Every line below that includes the word "code" needs to be copied.

Collected data entries
►
Relaxed structures: Sc2NbPt9

In Sc2NbPt9, one Pt atom in 18 (site 2 of 4) was replaced by Ni or Ir. All runs used one cell of 24 atoms, in which the atoms and the lattice relaxed.

Sc2NbPt9 (P4/mmm), relaxed in r2SCAN (our DFT code):
{"group": "P4/mmm", "cell": {"a": 3.977, "c": 11.937}, "sites": [["Nb", "1a", 0, 0, 0], ["Pt", "1c", 0.5, 0.5, 0], ["Pt", "2e", 0, 0.5, 0.5], ["Pt", "2h", 0.5, 0.5, 0.3313], ["Pt", "4i", 0, 0.5, 0.1619], ["Sc", "2g", 0, 0, 0.3373]]}

Sc2NbPt9 (P4/mmm), relaxed in SOGGA11 (VASP):
{"group": "P4/mmm", "cell": {"a": 3.979, "c": 11.944}, "sites": [["Nb", "1a", 0, 0, 0], ["Pt", "1c", 0.5, 0.5, 0], ["Pt", "2e", 0, 0.5, 0.5], ["Pt", "2h", 0.5, 0.5, 0.3309], ["Pt", "4i", 0, 0.5, 0.161], ["Sc", "2g", 0, 0, 0.3367]]}

Sc2NbPt9 (P4/mmm), relaxed in r2SCAN+rVV10 (our DFT code):
{"group": "P4/mmm", "cell": {"a": 3.963, "c": 11.891}, "sites": [["Nb", "1a", 0, 0, 0], ["Pt", "1c", 0.5, 0.5, 0], ["Pt", "2e", 0, 0.5, 0.5], ["Pt", "2h", 0.5, 0.5, 0.3314], ["Pt", "4i", 0, 0.5, 0.1622], ["Sc", "2g", 0, 0, 0.3372]]}

Sc2NbPt9 (P4/mmm), relaxed in HSE06 (our DFT code):
{"group": "P4/mmm", "cell": {"a": 3.965, "c": 11.92}, "sites": [["Nb", "1a", 0, 0, 0], ["Pt", "1c", 0.5, 0.5, 0], ["Pt", "2e", 0, 0.5, 0.5], ["Pt", "2h", 0.5, 0.5, 0.3309], ["Pt", "4i", 0, 0.5, 0.161], ["Sc", "2g", 0, 0, 0.3373]]}

Ni substituting for Pt (site 2 of 4) in Sc2NbPt9 (P4/mmm), 1 in 18, relaxed in r2SCAN (our DFT code):
{"group": "Fmmm", "cell": {"a": 7.916, "b": 7.933, "c": 23.801}, "sites": [["Nb", "8c", 0, 0.25, 0.25], ["Ni", "4b", 0, 0, 0.5], ["Pt", "4a", 0, 0, 0], ["Pt", "8d", 0.25, 0, 0.25], ["Pt", "8e", 0.25, 0.25, 0], ["Pt", "8i", 0, 0, 0.1684], ["Pt", "8i", 0, 0, 0.3314], ["Pt", "16j", 0.25, 0.25, 0.1683], ["Pt", "16n", 0.2454, 0, 0.4172], ["Sc", "16m", 0, 0.2482, 0.4196]]}

Ni substituting for Pt (site 2 of 4) in Sc2NbPt9 (P4/mmm), 1 in 18, relaxed in PBEsol (our DFT code):
{"group": "Fmmm", "cell": {"a": 7.874, "b": 7.882, "c": 23.646}, "sites": [["Nb", "8c", 0, 0.25, 0.25], ["Ni", "4b", 0, 0, 0.5], ["Pt", "4a", 0, 0, 0], ["Pt", "8d", 0.25, 0, 0.25], ["Pt", "8e", 0.25, 0.25, 0], ["Pt", "8i", 0, 0, 0.1683], ["Pt", "8i", 0, 0, 0.3316], ["Pt", "16j", 0.25, 0.25, 0.1681], ["Pt", "16n", 0.2463, 0, 0.4172], ["Sc", "16m", 0, 0.2477, 0.4196]]}

Ni substituting for Pt (site 2 of 4) in Sc2NbPt9 (P4/mmm), 1 in 18, relaxed in SOGGA11 (VASP):
{"group": "Fmmm", "cell": {"a": 7.935, "b": 7.939, "c": 23.853}, "sites": [["Nb", "8c", 0, 0.25, 0.25], ["Ni", "4b", 0, 0, 0.5], ["Pt", "4a", 0, 0, 0], ["Pt", "8d", 0.25, 0, 0.25], ["Pt", "8e", 0.25, 0.25, 0], ["Pt", "8i", 0, 0, 0.1692], ["Pt", "8i", 0, 0, 0.331], ["Pt", "16j", 0.25, 0.25, 0.169], ["Pt", "16n", 0.2471, 0, 0.4165], ["Sc", "16m", 0, 0.2493, 0.4188]]}

Ni substituting for Pt (site 2 of 4) in Sc2NbPt9 (P4/mmm), 1 in 18, relaxed in r2SCAN+rVV10 (our DFT code):
{"group": "Fmmm", "cell": {"a": 7.888, "b": 7.905, "c": 23.711}, "sites": [["Nb", "8c", 0, 0.25, 0.25], ["Ni", "4b", 0, 0, 0.5], ["Pt", "4a", 0, 0, 0], ["Pt", "8d", 0.25, 0, 0.25], ["Pt", "8e", 0.25, 0.25, 0], ["Pt", "8i", 0, 0, 0.1682], ["Pt", "8i", 0, 0, 0.3315], ["Pt", "16j", 0.25, 0.25, 0.1682], ["Pt", "16n", 0.2455, 0, 0.4172], ["Sc", "16m", 0, 0.2481, 0.4196]]}

Ni substituting for Pt (site 2 of 4) in Sc2NbPt9 (P4/mmm), 1 in 18, relaxed in HSE06 (our DFT code):
{"group": "Fmmm", "cell": {"a": 7.905, "b": 7.909, "c": 23.739}, "sites": [["Nb", "8d", 0.25, 0, 0.25], ["Ni", "4b", 0, 0, 0.5], ["Pt", "4a", 0, 0, 0], ["Pt", "8c", 0, 0.25, 0.25], ["Pt", "8e", 0.25, 0.25, 0], ["Pt", "8i", 0, 0, 0.1689], ["Pt", "8i", 0, 0, 0.331], ["Pt", "16j", 0.25, 0.25, 0.1687], ["Pt", "16m", 0, 0.2461, 0.4169], ["Sc", "16n", 0.2477, 0, 0.4197]]}

Ir substituting for Pt (site 2 of 4) in Sc2NbPt9 (P4/mmm), 1 in 18, relaxed in r2SCAN (our DFT code):
{"group": "Fmmm", "cell": {"a": 7.939, "b": 7.965, "c": 23.802}, "sites": [["Ir", "4b", 0, 0, 0.5], ["Nb", "8d", 0.25, 0, 0.25], ["Pt", "4a", 0, 0, 0], ["Pt", "8c", 0, 0.25, 0.25], ["Pt", "8e", 0.25, 0.25, 0], ["Pt", "8i", 0, 0, 0.1684], ["Pt", "8i", 0, 0, 0.3309], ["Pt", "16j", 0.25, 0.25, 0.1688], ["Pt", "16m", 0, 0.2486, 0.4161], ["Sc", "16n", 0.2477, 0, 0.4195]]}

Ir substituting for Pt (site 2 of 4) in Sc2NbPt9 (P4/mmm), 1 in 18, relaxed in PBEsol (our DFT code):
{"group": "Fmmm", "cell": {"a": 7.89, "b": 7.918, "c": 23.653}, "sites": [["Ir", "4b", 0, 0, 0.5], ["Nb", "8d", 0.25, 0, 0.25], ["Pt", "4a", 0, 0, 0], ["Pt", "8c", 0, 0.25, 0.25], ["Pt", "8e", 0.25, 0.25, 0], ["Pt", "8i", 0, 0, 0.1683], ["Pt", "8i", 0, 0, 0.3312], ["Pt", "16j", 0.25, 0.25, 0.1686], ["Pt", "16m", 0, 0.2489, 0.4162], ["Sc", "16n", 0.2477, 0, 0.4194]]}

Ir substituting for Pt (site 2 of 4) in Sc2NbPt9 (P4/mmm), 1 in 18, relaxed in SOGGA11 (VASP):
{"group": "Fmmm", "cell": {"a": 7.945, "b": 7.971, "c": 23.823}, "sites": [["Ir", "4b", 0, 0, 0.5], ["Nb", "8d", 0.25, 0, 0.25], ["Pt", "4a", 0, 0, 0], ["Pt", "8c", 0, 0.25, 0.25], ["Pt", "8e", 0.25, 0.25, 0], ["Pt", "8i", 0, 0, 0.1689], ["Pt", "8i", 0, 0, 0.3305], ["Pt", "16j", 0.25, 0.25, 0.1693], ["Pt", "16m", 0, 0.2491, 0.4158], ["Sc", "16n", 0.2479, 0, 0.4191]]}

Ir substituting for Pt (site 2 of 4) in Sc2NbPt9 (P4/mmm), 1 in 18, relaxed in r2SCAN+rVV10 (our DFT code):
{"group": "Fmmm", "cell": {"a": 7.91, "b": 7.937, "c": 23.713}, "sites": [["Ir", "4b", 0, 0, 0.5], ["Nb", "8d", 0.25, 0, 0.25], ["Pt", "4a", 0, 0, 0], ["Pt", "8c", 0, 0.25, 0.25], ["Pt", "8e", 0.25, 0.25, 0], ["Pt", "8i", 0, 0, 0.1683], ["Pt", "8i", 0, 0, 0.3311], ["Pt", "16j", 0.25, 0.25, 0.1687], ["Pt", "16m", 0, 0.2487, 0.4161], ["Sc", "16n", 0.2478, 0, 0.4194]]}

Ir substituting for Pt (site 2 of 4) in Sc2NbPt9 (P4/mmm), 1 in 18, relaxed in HSE06 (our DFT code):
{"group": "Fmmm", "cell": {"a": 7.923, "b": 7.933, "c": 23.757}, "sites": [["Ir", "4b", 0, 0, 0.5], ["Nb", "8d", 0.25, 0, 0.25], ["Pt", "4a", 0, 0, 0], ["Pt", "8c", 0, 0.25, 0.25], ["Pt", "8e", 0.25, 0.25, 0], ["Pt", "8i", 0, 0, 0.1687], ["Pt", "8i", 0, 0, 0.3306], ["Pt", "16j", 0.25, 0.25, 0.1692], ["Pt", "16m", 0, 0.2485, 0.4159], ["Sc", "16n", 0.2477, 0, 0.4195]]}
◄
Response below:
Sc2NbPt9 (P4/mmm), relaxed in r2SCAN (our DFT code):
Sc2NbPt9 (P4/mmm), relaxed in r2SCAN+rVV10 (our DFT code):
Sc2NbPt9 (P4/mmm), relaxed in HSE06 (our DFT code):
Ni substituting for Pt (site 2 of 4) in Sc2NbPt9 (P4/mmm), 1 in 18, relaxed in r2SCAN (our DFT code):
Ni substituting for Pt (site 2 of 4) in Sc2NbPt9 (P4/mmm), 1 in 18, relaxed in PBEsol (our DFT code):
Ni substituting for Pt (site 2 of 4) in Sc2NbPt9 (P4/mmm), 1 in 18, relaxed in r2SCAN+rVV10 (our DFT code):
Ni substituting for Pt (site 2 of 4) in Sc2NbPt9 (P4/mmm), 1 in 18, relaxed in HSE06 (our DFT code):
Ir substituting for Pt (site 2 of 4) in Sc2NbPt9 (P4/mmm), 1 in 18, relaxed in r2SCAN (our DFT code):
Ir substituting for Pt (site 2 of 4) in Sc2NbPt9 (P4/mmm), 1 in 18, relaxed in PBEsol (our DFT code):
Ir substituting for Pt (site 2 of 4) in Sc2NbPt9 (P4/mmm), 1 in 18, relaxed in r2SCAN+rVV10 (our DFT code):
Ir substituting for Pt (site 2 of 4) in Sc2NbPt9 (P4/mmm), 1 in 18, relaxed in HSE06 (our DFT code):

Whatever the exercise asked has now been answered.